Lester Jones walks home Monday on Hunt Avenue in west Columbia. Jones said many vacant homes on the street are being demolished and new ones built in order for them to be more appealing to buyers.

Hunt Avenue in the mid-1940s was a short, quiet street that marked the westernmost part of town. Columbia’s population at the time was around 31,000.

Sitting on what was then the outskirts of town, the street was lined with tiny houses that some World War II veterans called home.

The houses, most less than 1,000 square feet, were built in the 1940s and ‘50s. To put that in perspective, Interstate 70’s construction wasn’t approved until 1956.
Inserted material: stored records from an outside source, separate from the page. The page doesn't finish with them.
Relaxed surfaces of Y3SeO4H (R-3m)

Miller indices refer to the conventional cell with roughly a = 3.8 Å, c = 63.8 Å. A slab's termination, or an adsorbate's site, needn't be the most stable one. Unless it was free, the lattice is the bulk crystal's, which may come from another functional.

A (0001) slab (2 H, 8 O, 2 Se and 6 Y atoms), relaxed in r2SCAN+rVV10:
18
Lattice="3.7758 0 0 -1.8879 3.27 0 0 0 36.3104" pbc="T T F"
H 0 0 7.685
O 0 0 8.644
Y 0 2.18 9.894
O 1.888 1.09 10.478
O 0 2.18 12.164
Y 1.888 1.09 12.747
Se 0 0 14.733
Y 0 2.18 16.72
O 1.888 1.09 17.297
O 0 2.18 19.013
Y 1.888 1.09 19.59
Se 0 0 21.577
Y 0 2.18 23.564
O 1.888 1.09 24.146
O 0 2.18 25.832
Y 1.888 1.09 26.416
O 0 0 27.666
H 0 0 28.626

A (0001) slab (4 H, 16 O, 4 Se and 12 Y atoms), relaxed in r2SCAN+rVV10 with the first 20 atoms held:
36
Lattice="3.7758 0 0 -1.8879 3.27 0 0 0 57.6282" pbc="T T F"
O 1.888 1.09 17.295
O 0 2.18 19.016
Y 1.888 1.09 19.593
Se 0 0 21.59
Y 0 2.18 23.587
O 1.888 1.09 24.168
O 0 2.18 25.859
Y 1.888 1.09 26.442
O 0 0 27.685
H 0 0 28.66
H 0 2.18 28.968
O 0 2.18 29.943
Y 1.888 1.09 31.186
O 0 0 31.769
O 1.888 1.09 33.46
Y 0 0 34.041
Se 0 2.18 36.038
Y 1.888 1.09 38.035
O 0 0 38.612
O 1.888 1.09 40.334
H 0 0 7.685
O 0 0 8.644
Y 0 2.18 9.894
O 1.888 1.09 10.478
O 0 2.18 12.164
Y 1.888 1.09 12.747
Se 0 0 14.733
Y 0 2.18 16.72
Y 0 0 40.908
Se 0 2.18 42.895
Y 1.888 1.09 44.881
O 0 0 45.464
O 1.888 1.09 47.15
Y 0 0 47.734
O 0 2.18 48.984
H 0 2.18 49.944

Relaxed crystal structures

BaMnSb2 (I4/mmm), relaxed in r2SCAN:
{"group": "I4/mmm", "cell": {"a": 4.474, "c": 24.771}, "sites": [["Ba", "4e", 0, 0, 0.1126], ["Mn", "4d", 0, 0.5, 0.25], ["Sb", "4c", 0, 0.5, 0], ["Sb", "4e", 0, 0, 0.3158]]}

BaMnAs2 (Pmm2), relaxed in r2SCAN:
{"group": "Pmm2", "cell": {"a": 23.652, "b": 4.129, "c": 4.25}, "sites": [["Ba", "1b", 0, 0.5, 0.498], ["Ba", "2e", 0.2799, 0, 0.0006], ["Ba", "1c", 0.5, 0, -0.019], ["Mn", "2e", 0.1411, 0, 0.4982], ["Mn", "2f", 0.1432, 0.5, -0.0017], ["As", "2e", 0.0801, 0, -0.0019], ["As", "2f", 0.2046, 0.5, 0.4982], ["As", "2e", 0.3893, 0, 0.4813], ["As", "2f", 0.3908, 0.5, 0.1167]]}

RaMnAs2 (Pmm2), relaxed in r2SCAN:
{"group": "Pmm2", "cell": {"a": 24.274, "b": 4.177, "c": 4.311}, "sites": [["Ra", "1b", 0, 0.5, 0.498], ["Ra", "2e", 0.2789, 0, 0.0006], ["Ra", "1c", 0.5, 0, -0.017], ["Mn", "2e", 0.14, 0, 0.4982], ["Mn", "2f", 0.1421, 0.5, -0.0017], ["As", "2e", 0.0814, 0, -0.002], ["As", "2f", 0.201, 0.5, 0.4983], ["As", "2e", 0.3886, 0, 0.4882], ["As", "2f", 0.3904, 0.5, 0.1319]]}

BaMnAs2 (P21/m), relaxed in r2SCAN:
{"group": "P2_1/m", "cell": {"a": 4.249, "b": 4.166, "c": 34.871, "beta": 93.53}, "sites": [["Ba", "2e", 0.2985, 0.25, 0.0961], ["Ba", "2e", 0.8966, 0.75, 0.2857], ["Ba", "2e", 0.9701, 0.75, 0.4358], ["Mn", "2e", 0.7497, 0.25, 0.9995], ["Mn", "2e", 0.8476, 0.25, 0.1929], ["Mn", "2e", 0.347, 0.75, 0.1919], ["As", "2e", 0.7711, 0.75, 0.0419], ["As", "2e", 0.826, 0.75, 0.1505], ["As", "2e", 0.3686, 0.25, 0.2346], ["As", "2e", 0.4179, 0.75, 0.3608], ["As", "2e", 0.054, 0.25, 0.3603], ["As", "2e", 0.4894, 0.25, 0.4817]]}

Both the city and its population have since expanded exponentially. The population has grown to around 120,000, and the city’s western boundary extends well beyond Columbia Mall, which sits on what used to be farmland.

Just like Columbia, the landscape of Hunt Avenue is changing. It’s now considered part of the central city, making its lots desirable to new developers who want to build homes in a location near schools, the mall, the Activities and Recreation Center, I-70 and downtown.

John Amick has been renting a 720-square-foot house on Hunt Avenue for the last 3½ years. He said that he and his wife like the size of the house and that it helps the them live with less. The property also has a big yard that’s good for their dog.

While the old houses have a half- century worth of charm, some also have decades worth of damage. Several homes along the street have been demolished, and more will be soon.

Columbia dentist Fred Christman is the developer who had four of the old, dilapidated houses demolished. He said some had been vacant for years.

House formerly located at 605 Hunt Avenue

This house was formerly located at 605 Hunt Ave.

“We just had to tear them up and haul them out,” Christman said. He hopes to replace them with energy-efficient rental housing.

About 10 years ago, the city helped make Hunt Avenue more appealing by rebuilding and widening the street, adding curbs and gutters, and installing a sidewalk. With new construction and old demolition, the street’s appearance continues to change.

Amick said the land was “waiting to be developed,” but he worries about how that development will progress.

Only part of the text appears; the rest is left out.